▶ [Questions to answer]
A – Say whether each statement agrees with the Bibtex text below, answering yes or no and quoting the deciding words: (i) Bibtex has been substantively updated since it was written; (ii) the most complete description of its inner workings is called Tame the BeaST; (iii) its language for formatting entries is well documented.
B – What does the Bibtex text give as a corollary of its second law?

▶ [Text block]
● ● ● ● ● ● ●

How to not mess up your bibliographies with Bibtex

Manual curation is the only reliable approach to reference management.

Bibtex is the reference manager for Latex. I have used it for 20 years, I have written over 100 papers with it, and I think it works really well. I have also rarely met anybody who could use it without messing up their bibliography in some way. Bibtex is an archaic program, written 30 years ago by a graduate student and never substantively changed or updated since. It uses an awkward database format for storing bibliographic entries and an atrocious, poorly-documented programming language for describing how bibliographic entries should be formatted. In fact, the most complete description of bibtex’s inner workings is aptly called Tame the BeaST. (This document is well worth the read for anybody using bibtex with some regularity.) To help ordinary mortals succeed with using Bibtex, I’m providing here a set of best practices and useful guidelines that help you steer clear of the worst pitfalls of Bibtex.

My guidelines are shaped by the following two insights, which I call the first and second law of Bibtex:

  1. Nobody really understands Bibtex.
  2. All bibliography managers that automatically generate Bibtex entries mess things up.

A corollary of the second law is that all Bibtex entries need to be hand-curated to work correctly.1 The following sections address some of the most common issues that I see in daily Bibtex use.

● ● ● ● ● ● ●

▶ [Provided material]
compound & space group & functional & transverse speed of sound [km s⁻¹] \\
\hline
AgZrRhZn & F-43m & ML-DFT (r2SCAN) & 1.74 \\
Ti5NbC4 & C2/m & ML-DFT (r2SCAN) & 4.40 \\
ordered Zr1.5Ti1.5Pt & Pmm2, orthorhombic & ML-DFT (r2SCAN) & 2.50 \\
Al3Y2Ge & Pmm2, orthorhombic & ML-DFT (r2SCAN) & 3.56 \\
AgZr2Y2Ba3 & Fm-3m, cubic & ML-DFT (r2SCAN) & 1.63 \\
Co4ZrB4 & Pmmn, orthorhombic & ML-DFT (r2SCAN) & 4.47 \\
NbY3Mg2S8 & Cc, monoclinic & ML-DFT (r2SCAN) & 2.90 \\
FeZr5CaO12 & P1, triclinic & ML-r2SCAN+U+rVV10 & 3.58 \\
InPdBa4 & P1, triclinic & ML-DFT (r2SCAN) & 1.20 \\
InNbTi2 & P4/mmm, tetragonal & ML-DFT (r2SCAN) & 2.76 \\
AlAuAg2 & C2/c, monoclinic & ML-DFT (r2SCAN) & 1.73 \\
CuBrO4H & P1, triclinic & ML-r2SCAN+rVV10 & 2.07 \\
Li3Sc2(PO4)3 & P21/c & ML-DFT (r2SCAN) & 4.17 \\
Pt6VTi & P4/mmm, tetragonal & ML-DFT (r2SCAN) & 2.57 \\
BaHfAs2O8 & P-3m1, trigonal & ML-DFT (r2SCAN) & 2.72 \\
Sc2PdC & R-3m & ML-DFT (r2SCAN) & 3.21 \\
Al2Hf2YSi & Pn-3m, cubic & ML-DFT (r2SCAN) & 2.81 \\
Li2Zn(CO3)2 & R-3 & ML-DFT (r2SCAN) & 3.55 \\
Ru2La9Li6O19 & Pmmn, orthorhombic & ML-DFT (r2SCAN) & 3.04 \\
TaZrGe2Se2 & P4mm, tetragonal & ML-DFT (r2SCAN) & 2.72 \\
Mn3N & P6_322, hexagonal & ML-DFT (r2SCAN) & 3.51 \\
CeAsO3 & P2_1/c, monoclinic & ML-r2SCAN+U & 2.59 \\
CaLa3TlW2O12 & P1 & ML-DFT (r2SCAN) & 2.41 \\
BiHg2P & I-42d, tetragonal & ML-r2SCAN+rVV10 & 1.094 \\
# ML estimates (not simulated directly)

At the ML-DFT-r2SCAN level, AuNb5Ti6 (space group #150) shows an interband ε2 (2 eV) of 22.7.
At the ML-r2SCAN+rVV10 shifted to the HSE06 gap level, Sr4SnP4 (space group P42/nmc) shows a predicted onset above band gap of 0.478 eV.
At the ML-r2SCAN+U+rVV10 level, MoRb2Br5Cl (space group #5) shows a distance to the next valence band of its spin of 0.031 eV.
At the ML-HSE06 + SOC level, In0.1875Al0.8125N/Al0.75Ga0.25N on Al0.75Ga0.25N(0001) shows a predicted first layer's gap of 3.73 eV.
According to ML-r2SCAN+U, Mn4Ba7O15 (space group #111) has a magnetic moment of 0.001 μB per atom.
At the ML-DFT-r2SCAN level, Pt7Ru21HgZn28Li8 (space group #47) shows a daylight through a 10 nm film of 24.2 %.
At the ML-DFT-r2SCAN level, ordered MgSe0.2S0.8 (space group #119) (evaluated at temperature T = 300 K) shows a lattice thermal diffusivity of 11.8 mm²/s.
At the ML-DFT-r2SCAN level, Na3Ge2SeO12 (space group P-1) (at 300 K) shows a median speed (heat carriers) of 3.03 km/s.
At the ML-r2SCAN shifted to the HSE06 gap level, Al5Ca2F19 (space group #2) shows a predicted onset above band gap of 0.331 eV.
At the ML-r2SCAN with HSE06 band edges level, the point defect Va_O in Sc2S3O9 (space group #176) (under the most favorable growth conditions for the defect) (remark: further charges may be stable) shows a formation energy with Fermi level at valence band top (charge +2) of -1.81 eV.
At the ML-r2SCAN+rVV10 level, Cu(110) (Fm-3m)/Au(110) (Fm-3m) shows a contact potential of -0.55 eV.
At the ML-DFT-r2SCAN level, Ni2Co8InAlTi (space group #10) shows an interband ε2 (0.5 eV) of 86.
At the ML-DFT-r2SCAN level, Nb2MgS4 (space group #58) (evaluated at temperature T = 300 K) shows a lattice thermal diffusivity of 7.9 mm²/s.
At the ML-DFT-r2SCAN level, FrRaHgSb (space group F-43m) shows a r2SCAN gap without the coupling of 1.22 eV.
According to ML-DFT-r2SCAN, Sc3CuAl3Sn2 (space group P-62m) has a resistivity times mean free path of 18.8 ×10⁻¹⁶ Ω m².
At the ML-DFT-r2SCAN level, Zn8BeSe8O (space group #17) shows a largest shear d of 1.43 pC/N.
According to ML-r2SCAN+rVV10 and r2SCAN, OsRb2Cl6 (space group #225) has a strongest infrared line's intensity of 487 km/mol.
According to ML-DFT-r2SCAN, Ru5MoZr2B2 (space group #127) has a mean interband ε2 from 800 to 2500 nm of 20.4.
According to ML-DFT-r2SCAN, GaCoP (space group P63/mmc) has an interband ε2 (1 eV) of 18.4.
According to ML-DFT-r2SCAN, CuPt4Ir (space group #123) has a states at Fermi level of 1.05 per eV per atom.
According to ML-r2SCAN+rVV10, Zr4LaS8 (space group #166) has an interband ε2 (5 eV) of 5.46.
According to ML-DFT-PBEsol, YTe (space group Pm-3m) has a magnetic moment of 0.003 μB per atom.
At the ML-DFT-r2SCAN level, LuLiO2 (space group #62) shows a vibrational free energy (100 K) of 61.7 meV/atom.
According to ML-r2SCAN+rVV10, Cd4Se3S (space group Pmn21) has a distance to the next conduction band of 1.40 eV.
According to ML-DFT-r2SCAN, AgCu2Rh (space group #65) has a reflectance (450 nm) of 58.6 %.
At the ML-DFT-r2SCAN level, IrRuB (space group Cmcm) shows an elastic constant (C66) of 162.2 GPa.
At the ML-r2SCAN+rVV10 level, Ba2LiAgSb2 (space group P21212) (at 300 K) shows a frequency below which heat is carried (90%) of 74.1 cm-1.
According to ML-DFT-r2SCAN, WCo2TaO6 (space group #12) has a mean field temperature of 316 K.
At the ML-DFT-r2SCAN level, LaSr2F7 (space group #156) shows an ionic permittivity of 9.1.
According to ML-DFT-r2SCAN, NiZnSi (space group #62) has a colour CIELAB (L*) of 77.7.
According to ML-DFT-r2SCAN, Ga7Ag (space group #166) has a density of 6.82 g/cm³.
According to ML-r2SCAN+U shifted to the HSE06 gap, Fe2Ti3Mo(SiO4)6 (space group C2) has a predicted onset above band gap of 0.101 eV.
crystal	functional	remark	result
Ga₀.₅Al₀.₅As/In₀.₁₈₇₅Al₀.₈₁₂₅As₀.₈₁₂₅Sb₀.₁₈₇₅, coherently strained to (001)-oriented InP	ML-HSE06 with spin–orbit coupling	this method failed a lab check	conduction band offset Ec(In₀.₁₈₇₅Al₀.₈₁₂₅As₀.₈₁₂₅Sb₀.₁₈₇₅) − Ec(Al₀.₅Ga₀.₅As) 0.15 eV
Sn₀.₁₂₅Ge₀.₈₇₅/GaSb₀.₅₆₂₅As₀.₄₃₇₅, coherently strained to (110)-oriented GaSb	ML-HSE06 with spin–orbit coupling	this method failed a lab check	conduction band offset Ec(GaAs₀.₄₃₇₅Sb₀.₅₆₂₅) − Ec(Ge₀.₈₇₅Sn₀.₁₂₅) 0.48 eV
In₀.₆₂₅Al₀.₂₅Ga₀.₁₂₅As/AlAs, coherently strained to (001)-oriented InP	ML-HSE06 with spin–orbit coupling	this method failed a lab check	conduction band offset Ec(AlAs) − Ec(In₀.₆₂₅Al₀.₂₅Ga₀.₁₂₅As) 0.42 eV
In0.8125Ga0.1875As0.375P0.625/AlAs on GaAs(110)	ML-HSE06 with spin–orbit coupling	this method failed a lab check	conduction band offset Ec(AlAs) − Ec(In₀.₈₁₂₅Ga₀.₁₈₇₅As₀.₃₇₅P₀.₆₂₅) 0.33 eV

● ● ● ● ● ● ●

▶ [Answers given]
A –
(i) No: "never substantively changed or updated since."
(ii) Yes: "the most complete description of bibtex’s inner workings is aptly called Tame the BeaST."
(iii) No: "an atrocious, poorly-documented programming language."

B – All Bibtex entries need to be hand-curated to work correctly.